Rail: It’s a different time, and a lot of people will say a more difficult time, for a young writer to be breaking into the “industry” than say, twenty or thirty years ago. Do you see any obstacles that exist now that didn’t exist while you were at Irvine, or while you were finishing your first novel?

Ford: I see one obstacle that didn’t exist when I was young. I never thought a second about breaking into an “industry.” I never thought at all about making it. I never thought at all about anything but, “What am I going to do next?” That’s all I ever thought of. So in the writer’s vocabulary now there may be new institutional obstacles. I was never very aware of the business side; I’m pretty ignorant of it even now. I don’t think I was smart and young writers are dumb because they think about those things. Maybe it was because we were in California, a long way from the publishing world. Those words—industry, etc.—must be in the air floating around young writers these days, and it must be very off-putting. I never thought, for instance, that I had to compete with anybody, that anybody else’s great work was anything but encouraging. I thought there was an audience out there waiting to read the best work any writer could write. But if that’s not the case now, and because I’m not 25 years old I don’t really know what is the case, but if there is an industry that’s perceived and there are these obstacles and there is competitiveness and there is only so much room in the boat, then that’s a much worse situation than I started out in. But again, I’m not very aware of it. I just wrote a long essay for the Granta Book of the American Short Story, Volume 2 and one of the things I wanted at least to try to touch on was something Ben Marcus wrote in the introduction to an anthology last year. He was talking about writing that caught the tenor of something that was going on now, a sense of moment in the life of American writing. When I was a young writer in the early ‘70s there was a good deal of blowback from the work of Barthelme and the sort of anti-story writers—William Gass and Jack Hawkes and Albert Guerard who were writing critically about literature in ways that were directed towards writers and setting out certain positions on how things oughta be. I don’t know that that’s going on as much now. Ben’s introduction kind of made me think that it might be going on again, that sort of ferment and foment about stylistic issues and how literature should look and some prescriptive attitudes about what should be and should not be and what’s right for the moment. Of course I wouldn’t put any stock in it if it is going on. Any work done at a given moment is right for that moment, in my view. Always was, always will be.

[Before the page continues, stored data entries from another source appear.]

Calculated properties

r²SCAN run on a-InGaZnO4 (cooling rate 270 K/ps), O atom (bonded to 4 Zn; to 1 In and 3 Zn without the defect; 2.07 Å from the defect) at an O vacancy (charge +2; the missing O was bonded to 1 In and 2 Zn; nearest metals Zn at 1.9 Å, Zn at 2.3 Å, In at 2.4 Å, Zn at 3.3 Å and In at 3.3 Å) (remark: not checked against measurements; a learned potential made the glass; without the cell's charged background, about 0.2 eV higher per unit of positive charge; with the core hole its sign may differ) finished: initial-state oxygen 1s core-electron binding energy minus its mean value in the film without defects = 0.13 eV, O 1s binding energy shift in the initial-state approximation, relative to the same atom without the defect = 0.39 eV
r2SCAN+rVV10 run on yttrium-doped Al0.83Sc0.17N, hexagonal BN-like polymorph with planarity enforced, 8.33% cation-site doping, stress-free, one quasi-random Al36Sc8Y4N48 cell (remark: not checked against measurements) finished: ΔE vs. wurtzite (B4) = 152.8 meV per formula unit
r²SCAN run on a Ge dangling bond (backed by two Si and one Ge) near the interface of SiO2 on relaxed Si0.75Ge0.25(001), 0.9 Å into the Si0.75Ge0.25 from interface 1, total charge +1, reaction: Ge-H + H on an anion → bare Ge + H2 (remark: one path at one site in one model; the same calculation in HSE06 missed its lab check) finished: activation energy for the reverse reaction, E_a,r = 0.46 eV
r²SCAN run on B2 Ti1 [P6/mmm], neutral titanium-site vacancy, removed Ti referred to the pure element (remark: not checked against measurements) finished: defect formation energy = 5.18 eV
PBEsol on rescaled r2SCAN geometries run on Al1 Ni1 [Pm-3m], free-standing (100) slab, 1.29 nm thick,, 9 atomic layers, both faces Al-terminated, with 6.1 F atoms/nm² adsorbed in an ordered layer on the top face (remark: this method missed its lab check on elements' work functions) finished: mean work function φ (upper and lower surfaces) = 4.95 eV
ωB97M-V//ωB97X-D3(BJ) run on gas-phase dissociation GaMe2(OMe)⁻ → GaMe(OMe)⁻ + CH3 (remark: not checked against measurements; the ion is at best metastable) finished: ΔE_diss(0 K) = 1.69 eV
r2SCAN-D4//ωB97X-D3(BJ) run on reaction HfF2(OH)2(g) + e⁻ → HfF(OH)2⁺(g) + F(g) + 2e⁻ (remark: not checked against measurements) finished: 0 K thermochemical threshold energy = 13.83 eV
B2GP-PLYP-D3(BJ)//ωB97X-D3(BJ) run on dissociative electron capture by gaseous CrO2H2 to give CrO2H + H⁻ (remark: not checked against measurements; the double hybrid and the other functionals disagree; spin-contaminated) finished: 0 K thermochemical threshold energy = 3.95 eV
PW6B95-D3(BJ)//ωB97X-D3(BJ) run on intermediate of the gas-phase ligand exchange Ru(EtCp)(dmpd) + AlH3 → RuH(dmpd) + AlH2(EtCp), singlet, with both the old and the new bonds; dmpd: 2,4-dimethylpentadienyl (remark: not checked against measurements) finished: relative enthalpy ΔH at 298 K (isolated reactants taken as zero) = -52.9 kJ/mol
CCSD(T)//ωB97X-D3(BJ) run on the gas-phase dissociative ionization e⁻ + AlHI2 → AlHI + I⁺ + 2 e⁻ (remark: not checked against measurements) finished: 0 K thermochemical threshold energy = 13.70 eV
optB88-vdW//r2SCAN+rVV10 run on methylated amorphous SiO2 (a model of SiOCH), with 2.8 Si-CH3 and 1.4 OH per nm², reaction tBuCOOH → O2CtBu* + H* (by O-H scission, opening one of the surface's Si-O bonds; tBuCOOH = pivalic acid), 1.45 nm² cell (remark: r2SCAN+rVV10 missed its lab check on barriers; one patch of a glass that a learned potential made; the slab may have a lower form) finished: transition-state energy relative to the adsorbed state = 1.09 eV, E_TS relative to the separated reactants = 0.04 eV
PBE0-D3(BJ)/SMD//B3LYP-D4 with 12 explicit outer waters run on ligand-exchange equilibrium [Ru(H2O)6]³⁺ + C4H4O4²⁻ ⇄ [Ru(C4H5O4)(OH)(H2O)4]⁺ + H2O in aqueous medium, ligand, in any protonation state: succinate (remark: the same calculation in ωB97M-V/SMD missed its lab check; the method's mean absolute error on like measurements is 2.2 log units) finished: binding constant expressed as log10 K at 25 °C = 8.0
r²SCAN run on amorphous indium zinc oxide with an atomic In:Zn ratio of 1:1, Zn atom (bonded to 4 O; 3.50 Å from the defect) at an O vacancy (charge 0; the missing O was bonded to 4 In; nearest metals In at 1.9 Å, In at 2.1 Å, In at 2.2 Å, In at 2.4 Å and Zn at 3.5 Å) (remark: such values missed their lab check; a learned potential made the glass; it may ionize in a larger cell) finished: zinc-67 quadrupolar coupling C_Q = 25.0 MHz, electric field gradient asymmetry parameter = 0.32
transition-state theory on RPBE//r2SCAN+rVV10 run on clean (10-10)-oriented GaN surface, reaction GeH4(g) → GeH3* + H* (dissociative adsorption; GeH3 goes to the N atom and H to the Ga atom) at two bonded surface atoms (bare Ga and bare N), 1.32 nm² cell (remark: r2SCAN+rVV10 missed its lab check on barriers) finished: log10(rate/s⁻¹) per free site from the gas at 1 Torr, 700 °C = -0.7, log10(rate/s⁻¹) per free site from the gas at 1 Torr, 900 °C = 0.0, log10(rate/s⁻¹) per free site from the gas at 1 Torr, 1100 °C = 0.5
ωB97M-V without VV10//ωB97X-D3(BJ) run on gaseous GaF2(NH2), name: amidodifluorogallium finished: μ = 3.29 D
r²SCAN run on Ca1 Ga2 [P63/mmc], r2SCAN structure finished: product of bulk resistivity and electron mean free path for current along a, with constant mean free path = 69.6 ×10⁻¹⁶ Ω m², ρ₀λ product along c (constant mean free path approximation) = 137 ×10⁻¹⁶ Ω m², ρ×λ figure of merit (constant mean free path, from the isotropic average of the conductivity tensor) = 83.3 ×10⁻¹⁶ Ω m²
LAK on r2SCAN geometries run on amorphous InGaZnO_x (In/Ga/Zn molar ratio 2/2/1), Zn atom (bonded to 5 O; 2.55 Å from the defect) at interstitial H (charge +1; as a hydroxyl; nearest metals Ga at 2.4 Å, Zn at 2.5 Å, Ga at 2.5 Å, Ga at 2.8 Å and In at 2.9 Å) (remark: such values missed their lab check; a learned potential made the glass; includes a lasting rearrangement of the glass) finished: zinc-67 quadrupolar coupling C_Q = 15.5 MHz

Rail: I feel really out of touch too, because I tend to focus on just reading the fiction.

Ford: Well that’s what I do, too. When I was a kid, though, I read the Gass essays, and my friends and I thought about the anti-story versus the traditional story and tried to draw as much as we could out of the anti-story and bring it into our work, which was more traditional. My friend from Irvine, Dave Walton, and later Carver and I and Toby Wolff and Anne Beattie and others. For writing (as opposed to writing about writing) the present does seems like a tolerant time—stylistically, intellectually. The New Yorker publishes stories that are really from every quadrant. The present seems rather free and undisciplined by pedagogy, undisciplined by abstract notions of how stories should be, which I think is great.

Rail: You’ve said before that one of the reasons we’re seeing more short story collections on shelves is that there are more creative writing programs and that workshops are more conducive to short stories.

Ford: It seems to me that there are more collections being published, and that there are for that reason. But in general if young writers are writing in whatever form they can write, I don’t think there are any bad aspects to that. If all these writing programs are putting out a huge wealth of mediocre stories that’s okay with me. It doesn’t hurt anybody. Good writing will still, in whatever environment it finds, come to its readership. So I don’t wring my hands about writing programs making American literature mediocre. I don’t think it does. As I’ve said before, it’s a victimless crime. It might change the life of the person who’s going along writing mediocre stories—change it in some unpredictable way. It might provide a new kind of frustration, or it might be just the thing for a happy life.

Rail: Do you have any advice for writers coming out of those programs on making the jump from writing short stories to writing novels?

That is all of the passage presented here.